Market News

    US business inventories pick up in February

    U.S. business inventories rose in February amid strong gains at retailers and wholesalers, suggesting that inventory investment could contribute to economic growth in the first quarter.

    Inventories increased 0.4% after being unchanged in January, the Commerce Department's Census Bureau on Monday. The pick up in inventories, a key component of gross domestic product, was in line with economists' expectations.

    Inventories advanced 1.0% year-on-year in February.

    Private inventory investment cut 0.47% percentage point from GDP growth in the fourth quarter after providing a big boost in the third quarter. The economy grew at a 3.4% annualized rate in the October-December quarter. Growth estimates for the first quarter are currently as high as a 2.7% pace.

    Retail inventories increased 0.6% in February, instead of 0.5% as estimated in an advance report published last month. They rose 0.4% in January. Motor vehicle inventories climbed 0.8%, rather than 0.9% as previously estimated. They gained 0.8% in January.
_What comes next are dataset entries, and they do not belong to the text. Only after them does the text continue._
{"compound": "a-InGaZnO₄ (cooling rate 3 K/ps)", "system": "O atom (bonded to 3 In and 1 Ga at 1.87 to 2.43 Å), no defects, quench #2", "method": "r²SCAN with semicore states", "remark": "such values missed their lab check; a learned potential made the glass", "C_Q(¹⁷O) [MHz]": -2.64}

| formula | system | theory | remark | minimum bond distance r_min(Mo–Mo) [Å] | longest Mo–Mo bond length [Å] | molybdenum–iodine bond distance to the adsorbate [Å] |
|---|---|---|---|---|---|---|
| clean Mo(110) surface | surface Mo atom (bonded to 10 Mo, and to I of the adsorbate; level with the adsorbate-free surface's top heavy atom; one of 3 alike) beside reacted EtI (split into C2H5 (on Mo) and I (on Mo)), areal coverage of 0.89 per square nanometer | r²SCAN+rVV10 | other products may be lower | 2.67 | 3.16 | 2.86 |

According to PBE+U, ordered Mg0.25Cd0.375Hg0.375O (#6) has a calculated VBM–CBM gap of 0.2 eV. At the HSE06@PBE level, 4H-SiC (at 7.5 GPa) shows a calculated VBM–CBM gap of 3.2 eV. In the lab, SiC (4H polytype, P63mc) at ambient pressure shows a band gap of 3.26 eV.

Simulation summary

## MgCoSn2O6 (#146)
r2SCAN+rVV10 results
effective mass of electrons: 0.29 m0

## InAl6BN8 (#156)
r²SCAN results
effective mass of electrons: 0.60 m0

## defect chalcopyrite HgIn2Te4
r²SCAN results
effective mass of electrons: 0.10 m0

## monoclinic ferrocene (C10H10Fe), under 1 GPa pressure
r2SCAN+D3(BJ) results
remark: doubtful
effective mass of electrons: 3.80 m0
- SnY2C [P6_3/mmc, #194]: WC DOS within ~0.2 eV of E_F 0.373 states/eV per atom
- InRh2Y3 [P4/mmm, #123]: r2SCAN DOS within ~0.2 eV of E_F 0.492 states/eV per atom
- AlLa2Mg [Fm-3m, #225]: rMGGAC DOS within ~0.2 eV of E_F 0.629 states/eV per atom, Fermi velocity averaged over the Fermi surface 2.758 10⁵ m/s
- SnInAu2Ba, (100)-oriented slab, approximately 9 Å thick, with Pd on the outermost Au sites: LDA (remark: doubtful) DOS within ~0.2 eV of E_F 0.724 states/eV per atom
- FeRuLa2Si4(010) slab [Amm2, #38], 10.5 Å thick film: r2SCAN (remark: doubtful) DOS within ~0.2 eV of E_F 0.424 states/eV per atom, spin polarization around the Fermi energy -7.00 %, maximum spin magnetic moment on a single atom 2.495 μB
- Sc3Ru2PdIn3 [P-62m], (10-10) surface, 13.2 Å film: MS-PBEl DOS within ~0.2 eV of E_F 0.761 states/eV per atom
- RhBa3(110) slab [Cmcm, #63], 12.2 Å thick film: PBEsol DOS within ~0.2 eV of E_F 0.993 states/eV per atom
- Ag3Pd(100) slab [Pmmn, #59], 11.6 Å thick film: BLYP DOS within ~0.2 eV of E_F 0.276 states/eV per atom
- GaRhSr [P4/nmm, #129]: MVS DOS within ~0.2 eV of E_F 0.224 states/eV per atom
- Au2Zr3Hf(110) slab [P4mm, #99], 4.6 Å thick film: r2SCAN+rVV10+SOC DOS within ~0.2 eV of E_F 1.290 states/eV per atom
- PdPt2Co(11-20) slab [R-3m, #166], 5.4 Å thick film: r2SCAN DOS within ~0.2 eV of E_F 0.984 states/eV per atom, spin polarization around the Fermi energy -50.33 %, maximum spin magnetic moment on a single atom 2.284 μB
- Au4Pd3(010) slab [Immm, #71], 7.9 Å thick film: HSE06 DOS within ~0.2 eV of E_F 0.286 states/eV per atom
- TaIr5 [Cmmm]: MS0 DOS within ~0.2 eV of E_F 0.584 states/eV per atom
- Mn4WNb5 [P4/mmm, #123]: r2SCAN+rVV10 DOS within ~0.2 eV of E_F 0.521 states/eV per atom
- Sn2Ir2Mg(11-20) slab [P-3m1, #164], 8.9 Å thick film: HSE06 DOS within ~0.2 eV of E_F 0.380 states/eV per atom
- NiPd2Sb6(11-20) slab [P-31m, #162], 13.2 Å thick film: PBEsol DOS within ~0.2 eV of E_F 0.425 states/eV per atom
- Co2HfP2 [P-3m1, #164]: vdW-DF-cx DOS within ~0.2 eV of E_F 0.775 states/eV per atom
- CuPtLa2Mg4(010) slab [Amm2, #38], 6.5 Å thick film: r2SCAN DOS within ~0.2 eV of E_F 0.637 states/eV per atom
- Sc4C2F3 [P-3m1, #164]: LDA DOS within ~0.2 eV of E_F 0.332 states/eV per atom
- IrMnCaGe2(100) slab [I-4m2, #119], 6.0 Å thick film: rVV10 DOS within ~0.2 eV of E_F 0.537 states/eV per atom, spin polarization around the Fermi energy -6.00 %, maximum spin magnetic moment on a single atom 3.205 μB
- W4V5Nb(101) slab [P4/mmm, #123], 12.0 Å thick film: HSE06 DOS within ~0.2 eV of E_F 0.645 states/eV per atom
- InPdBa(110) slab [P2_13, #198], 10.1 Å thick film: PBEsol DOS within ~0.2 eV of E_F 0.658 states/eV per atom
- BaSbAs(11-20) slab [P3m1, #156], 14.4 Å thick film: PBEsol DOS within ~0.2 eV of E_F 0.450 states/eV per atom
- In2Pt2Sr [P2_1/m, #11]: r2SCAN+SOC DOS within ~0.2 eV of E_F 0.463 states/eV per atom
- TaMnCo2 [Fm-3m], (110) surface, 6.2 Å film: PBEsol DOS within ~0.2 eV of E_F 0.714 states/eV per atom, spin polarization around the Fermi energy 0.53 %, maximum spin magnetic moment on a single atom 3.562 μB
- IrTaSi(110) slab [Pnma, #62], 6.5 Å thick film: PBEsol DOS within ~0.2 eV of E_F 0.640 states/eV per atom
- ZnRh2Ba(11-20) slab [R-3m, #166], 11.1 Å thick film: PBEsol DOS within ~0.2 eV of E_F 0.949 states/eV per atom
- Sn2Pd3Au2 [C2/m, #12]: HSE06 DOS within ~0.2 eV of E_F 0.252 states/eV per atom
- GaPdNb(110) slab [I4mm, #107], 12.3 Å thick film: TM DOS within ~0.2 eV of E_F 0.580 states/eV per atom
- Sc2PBi [R3m]: r2SCAN DOS within ~0.2 eV of E_F 0.740 states/eV per atom, Fermi velocity averaged over the Fermi surface 3.315 10⁵ m/s
- AgPtY(010) slab [Cmcm, #63], 9.5 Å thick film: HSE06 DOS within ~0.2 eV of E_F 0.386 states/eV per atom
- Rh4Co [C2/m], (001) surface, 11.2 Å film: r2SCAN DOS within ~0.2 eV of E_F 1.407 states/eV per atom, spin polarization around the Fermi energy -1.32 %, maximum spin magnetic moment on a single atom 2.197 μB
NaYP2S6 (space group P-1) / r²SCAN / electron density-of-states effective mass: 1.3 m0 / electron effective density of states (Nc) at 300 K: 3.7e+19 cm⁻³ / CB1–CB2 separation: 0.29 eV / hole effective mass m$_h$*: 2.1 m0 / density of states effective mass of holes: 4.8 m0 / VB effective density of states at 300 K: 2.6e+20 cm⁻³
cubic Pt$_2$Ga$_2$O$_7$ (space group Fd-3m) / r2SCAN shifted to the HSE06 gap / direct absorption edge (α = 10 μm⁻¹): 4.65 eV / α$_{direct}$ at λ = 589 nm: 0.00 per μm / maximum theoretical PV efficiency for a 0.5-micrometer-thick absorber (direct absorption only): 0.0 %
Au1 Ba6 N1 (space group P-31m) / r2SCAN+rVV10 (remark: elastically unstable) / mass per unit volume: 4.30 g/cm^3
tetragonal La$_2$AgBi (space group P4/mmm) / r2SCAN+rVV10 / 6s-projected electron count per Bi site in the occupied bands: 1.6 / occupied Bi 6s band center relative to the Fermi level: -11.00 eV / 6p-projected electron count per Bi site in the occupied bands: 3.6 / occupied Bi 6p band center relative to the Fermi level: -2.54 eV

    Retail inventories excluding autos, which go into the calculation of GDP, increased 0.4% as reported last month. They rose 0.3% in January. Wholesale inventories increased 0.5% in February, while stocks at manufacturers gained 0.3%.

    Business sales rebounded 1.6% in February after falling 1.0% in January. At February' sales pace, it would take 1.38 months for businesses to clear shelves, down from 1.39 months in January.